What can you say that hasn’t already been said about Sir Paul McCartney? The man is a legend amongst legends, a songwriter with a near unmatched catalog of epic and timeless tunes, and a one of a kind live performer. To the sheer delight of the 45,000 in attendance for Safeco Field’s first ever-public concert on Friday night, McCartney didn’t let down the crowd’s understandably high expectations.
All photos by John Lill
Throughout the course of his almost three hour, thirty-eight song performance McCartney dazzled with a set inevitably dominated by Beatles and Wings-era tracks. The man proved to be tireless as he jumped from bass, grand piano, acoustic guitar, upright piano, and electric guitar depending upon what the arrangement called for.

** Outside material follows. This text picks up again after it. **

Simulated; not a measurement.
{"formula": "La2FeRu2", "space_group": "Immm", "property": "Mössbauer parameters", "of": {"nucleus": "99Ru"}, "method": {"name": "r²SCAN", "program": "dft", "known_error": "In our tests its isomer shifts missed 11 measured ones by 0.06 mm/s on average, of a range of 1.9."}, "notes": ["The parameters are for atoms at rest. Velocities are for the γ ray of 89.4 keV. The coupling is eQVzz, for the excited level's tabulated quadrupole moment Q of +231 mb (Stone, IAEA, INDC(NDS)-0833, 2021).", "The hyperfine field rests on the calculated magnetic order, leaves out its orbital and dipolar parts, which can be as large, and isn't given as a value. In our tests on two oxides, with parallel spins, it was 0.9 and 2.9 times the measured one.", "The isomer shift is against Ru metal, from the density at the nucleus by a straight line that is fitted to the measured shifts of 11 sites. Four of those are complex ions, which we calculated in salts of our own choice. We haven't compared this nucleus's calculated couplings with measured ones.", "The gradients are those of the magnetic state, whose order, uneven filling of the orbitals or slight distortion can give a site a gradient or an asymmetry that the structure's symmetry forbids.", "The remaining notes are on the crystal's structure and ground state.", "r²SCAN puts the magnetic metals Cr, Fe and Co too low in energy beside many of their compounds, so one that has been made can seem unstable, most of all where that element is among its competing phases.", "r²SCAN can give a metal moments that are too large, or that the real one lacks, and can choose the wrong order."], "caution": "The crystal's structure or ground state is in some doubt; see the notes after the results.", "values": {"sites": {"Ru": {"isomer_shift_mm_per_s": 0.11, "quadrupole_coupling_mm_per_s": -0.93, "Vzz_1e21_V_per_m2": -12.0, "asymmetry": 0.46, "Vzz_axis": "along b", "contact_hyperfine_field_T": null}}}, "structure": {"cell": {"a": 4.029, "b": 6.022, "c": 8.727}, "sites": [["La", "4i", 0, 0, 0.2973], ["Fe", "2b", 0, 0.5, 0.5], ["Ru", "4g", 0, 0.2502, 0]], "relaxed_in": "r²SCAN", "starting_structure": "a calculated one from the Alexandria database"}, "ground_state": {"method": "r²SCAN", "program": "dft", "energy_above_hull_meV_per_atom": 61, "magnetic_order": "antiferromagnetic"}, "notes_on_the_results": {"notes": ["At Ru the calculation gives a contact hyperfine field of zero.", "By Löwdin's projections, Ru's d orbitals hold 7.56 electrons, and dxy + dx²−y² − (dxz + dyz)/2 − dz² is +0.09, with z along the axis of Vzz. These counts move charge from anions to cations, so they compare only between sites with like neighbours, and to about 0.03 electron. A positive imbalance makes Vzz more positive, but uneven p orbitals, which aren't counted, often outweigh it.", "The remaining notes are on the crystal's structure and ground state.", "A non-collinear magnetic order, of which none was calculated, is likely to be lower.", "In its magnetic order, a distortion strains the crystal by up to 1.3% and shifts atoms by up to 0.04 Å, which is averaged out in the structure that is given."]}, "run_times": {"this_property": ["r²SCAN single point with electric field gradients, 2 runs (10 atoms, spin-polarised): 57 s (945 k-points) and 4.0 min (2,025 k-points) on 16 vCPUs (AMD EPYC).", "r²SCAN single point (10 atoms, 384 k-points, spin-polarised): 38 s on 16 vCPUs (AMD EPYC).", "Together these used 90 vCPU-minutes."]}}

His voice–considered an area of concern coming into the show among some–was in fine form throughout the evening.
McCartney opened with the rarely performed live Beatles tune “Eight Days a Week,” the first of twenty such songs he would play from the Fab Four’s back catalog. For this particular tour--the Out There! tour--McCartney went one step further and prepared a number of never-performed live tracks including “Being For the Benefit of Mr. Kite” and “Lovely Rita” as well as some more obscure cuts like “Junior’s Farm” and “Another Day.” Ultimately however, what the crowd came to hear was the former Beatle belt out a number of his more celebrated recordings from that group’s deep repertoire. McCartney didn’t disappoint.
Old standbys such as “The Long and Winding Road,” “Let It Be,” “Blackbird,” “All My Loving,” and “Back in the USSR” were given their due, adding to the feeling of collective euphoria inside the building. The main set itself came to an end with the chorus of “na-na’s” that mark the extended coda of “Hey Jude” ringing throughout the stadium. When he reemerged for the encore, Sir Paul chose this particular show to bring out something truly unique.
Shortly after a sprightly take of “Day Tripper” in the first encore, McCartney stepped to the microphone and announced the arrival of three special guests for the evening. In succession Dave Grohl, Krist Novoselic, and Pat Smear –the three remaining members of Nirvana’s In Utero era lineup–made their way on stage to a deafening roar. The four men took their place behind their respective instruments and launched into the raucous number “Cut Me Some Slack” which they had recorded for the soundtrack to Grohl’s documentary Sound City.
It didn’t end there. The ex-Nirvana sidemen remained on stage intermittently throughout the end of the first encore and into the second playing an amped up take of “Get Back,” a cover of the Little Richard classic “Long Tall Sally,” as well as the incendiary White Album track “Helter Skelter.” The evening drew to a close as McCartney and band along with Nirvana alum played through the venerable medley of songs that closes out the second side of Abbey Road, and culminated with a five-person, three-minute guitar solo on “The End.” It was a moment that will live on in Seattle music lore for many years to come.
A Paul McCartney show in and of itself is a spectacle. Anyone fortunate enough to see the ex-Beatle in person will inevitably experience some catharsis hearing those classic songs which have become so ingrained in our consciousness, delivered by the man who wrote them. On Friday night yet another 45,000 people came together to share in that story, and left with a story of their own.